The name first appears in the year 878 AD when the Pope wrote a letter to the Bulgarian Tsar Boris. Belgrade evidently got its name from the white sandstone fortifications that carefully surrounded the city in the past.

History of Belgrade

Because Belgrade is located at the confluence of two important rivers, the Danube and Sava, it had its key role already during the time of the Celts, who built a settlement here.

The Romans later named it Singidunum and significantly expanded the city to anchor their river fleet.

In the sixth century, Belgrade became part of the Byzantine Empire until it was eventually occupied by the Slavs.

Places to Visit

Belgrade is a city with unforgettable architecture, both historical and relatively modern.

We have three tips for places you should definitely visit when you find yourself in Belgrade.

  • Belgrade Fortress

    One of the oldest landmarks in Belgrade dates back to the 2nd century AD, built by the ancient Romans.

    You will find the original Roman well, Turkish baths, bastion buildings, towers, and gates.

  • Jevremovac Botanical Garden

    A beautiful botanical garden located in the very center of Belgrade is an oasis in the middle of a busy metropolis. You will find it in the historic district of Stari Grad.

  • Genex Tower

    If you are lovers of functionalism and massive concrete buildings, be sure to visit the Novi Beograd district.

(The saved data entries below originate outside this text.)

DFT results

compound, symmetry, functional, bulk modulus (Reuss bound) at 300 K calculated with r²SCAN [GPa], measured
scheelite strontium tungsten oxide, -, "r2SCAN, Reuss's bound at 300 K", 68.7, bulk modulus 64 GPa
Ni₂TiO₄ (nickel orthotitanate), "Fd3̄m, #227", "r2SCAN, Reuss's bound at 300 K", 192.5, -
rock-salt HfN, Fm-3m, "r2SCAN, Reuss's bound at 300 K", 272.7, bulk modulus 260 GPa
Hf₄BN₃, "Pm3̄m, #221", "r2SCAN, Reuss's bound at 300 K", 242.4, -
NiPdTe (nickel palladium telluride), "Pnma, #62", "r2SCAN, Reuss's bound at 300 K", 118.1, -
zinc orthosilicate-III, "Pnma, #62", "r2SCAN, Reuss's bound at 300 K", 87.9, -
HfMoN (hafnium molybdenum nitride), "P4/nmm, #129", "r2SCAN, Reuss's bound at 300 K", 260.4, -
rock-salt yttrium monosulphide, "Fm3̄m, #225", "r2SCAN+rVV10, Reuss's bound at 300 K", 98.0, "bulk modulus 96.95 GPa (single crystal, from ultrasonic single-crystal elastic constants)"
La3In5O12, Ia-3d, "r2SCAN, Reuss's bound at 300 K", 125.9, -
Ti₄SiN₃, "P6₃/mmc, #194", "r2SCAN, Reuss's bound at 300 K", 221.7, -
Zr₃Se (zirconium selenide), "P4₂/n, #86", "r2SCAN, Reuss's bound at 300 K", 116.3, -
ZrNiSi2, Cmcm, "r2SCAN, Reuss's bound at 300 K", 162.2, -
intermetallic ZrZnGa₂, "P4/mmm, #123", "r2SCAN, Reuss's bound at 300 K", 106.1, -
ordered Rb₀.₂₅Na₀.₇₅Li₃SiO₄, "I4/m, #87", "r2SCAN, Reuss's bound at 300 K", 70.1, -
LuTiTaO₆ (lutetium titanium tantalum oxide), "Pna2₁, #33", "r2SCAN, Reuss's bound at 300 K", 191.8, -
Bi₄As₃Se, "Pm, #6", "r2SCAN+rVV10, Reuss's bound at 300 K", 39.1, -
Ti5NbO12, C2/m, "r2SCAN, Reuss's bound at 300 K", 213.8, -
YNi₄Ge₂ (yttrium nickel germanide), "P4₂/mnm, #136", "r2SCAN, Reuss's bound at 300 K", 146.9, -
Zr₃AlN (zirconium aluminum nitride), "Cmcm, #63", "r2SCAN, Reuss's bound at 300 K", 140.2, -
In₂TeO₆ (indium tellurate), "P321, #150", "r2SCAN, Reuss's bound at 300 K", 159.0, -
alpha-trizinc divanadate, -, "r2SCAN, Reuss's bound at 300 K", 123.3, "bulk modulus 120 GPa (orthorhombic ambient phase, 300 K, high-pressure synchrotron powder XRD)"
MgZr₃O (magnesium zirconium oxide), "Cmcm, #63", "r2SCAN, Reuss's bound at 300 K", 101.8, -
Zr₅N₆ (zirconium nitride), "C2/m, #12", "r2SCAN, Reuss's bound at 300 K", 210.2, -
TiIrSi (titanium iridium silicide), "Pnma, #62", "r2SCAN, Reuss's bound at 300 K", 216.1, -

Calculated properties

Q: What does r²SCAN give for orthorhombic SrNb6O16 (strontium niobium oxide) (Amm2)?
A: The electron density of states mass is 1.1 m_e, the effective density of conduction states at 300 K is 2.9e+19 per cm³, the distance to the next conduction band is 0.12 eV, the hole mass is 2.9 m_e, the hole density of states mass is 4.8 m_e and the effective density of valence states at 300 K is 2.7e+20 per cm³.

Task: estimate the r²SCAN result for cubic Pb2ScTaO6 (Fm-3m).
Answer: distance to the next valence band 0.02 eV

Q: What does r²SCAN give for Nb3Ge2 (P4/mbm) (remark: metallic, and in good metals electrons carry most of the heat)?
A: The electronic thermal conductivity by Wiedemann Franz at 300 K is 11 W/(m K), the bulk over shear modulus is 1.93, the longitudinal sound speed is 6.14 km/s, the transverse sound speed is 3.40 km/s, the mean sound speed is 3.79 km/s, the Debye temperature is 441 K and the minimum lattice thermal conductivity is 1.1 W/(m K).

Task: estimate the r2SCAN+rVV10 result for triclinic PdTi2S6 (palladium titanium sulfide) (P-1).
Answer: electron effective mass 0.55 electron masses

Task: estimate the r2SCAN+U shifted to the HSE06 gap result for TlCaCeBr6 (P-31c).
Answer: onset of direct absorption at 1 per μm 5.77 eV, calculated onset above band gap 1.25 eV, onset of direct absorption at 10 per μm 7.00 eV, direct absorption at 589 nm 0.00 per μm and efficiency of an ideal solar cell 0.5 μm thick by direct absorption 0.0 %

Q: What does r²SCAN give for hexagonal CuTi4N2S (P-6m2)?
A: The reflectance (450 nm) is 51 %, the reflectance (550 nm) is 54 %, the reflectance (633 nm) is 54 % and the reflectance (650 nm) is 54 %.

Task: estimate the r2SCAN+rVV10 shifted to the HSE06 gap result for monoclinic Cs2(SH)I (P21/m).
Answer: refractive index at long wavelengths 1.82, electronic permittivity 3.30, refractive index at 589 nm 1.86, birefringence at long wavelengths 0.035, birefringence at 589 nm 0.036 and Abbe number 29

Q: What does r²SCAN give for monoclinic Fe2SbS3 (Pm)?
A: The formation energy is -0.3 eV per atom.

    Among tons of reinforced concrete, you will find the giant, 119-meter-high double skyscraper Genex Tower, whose towers are connected by a bridge at the top. It is possible to rent accommodation here.

What About Ecology?

Did you know that one of the main obstacles to Serbia's entry into the European Union is its ecological balance? About a third of Belgrade's population still does not have access to public sewage.

The capital does not have a wastewater treatment plant, and all polluted water is discharged directly into the Danube. This amounts to more than 200 million cubic meters annually.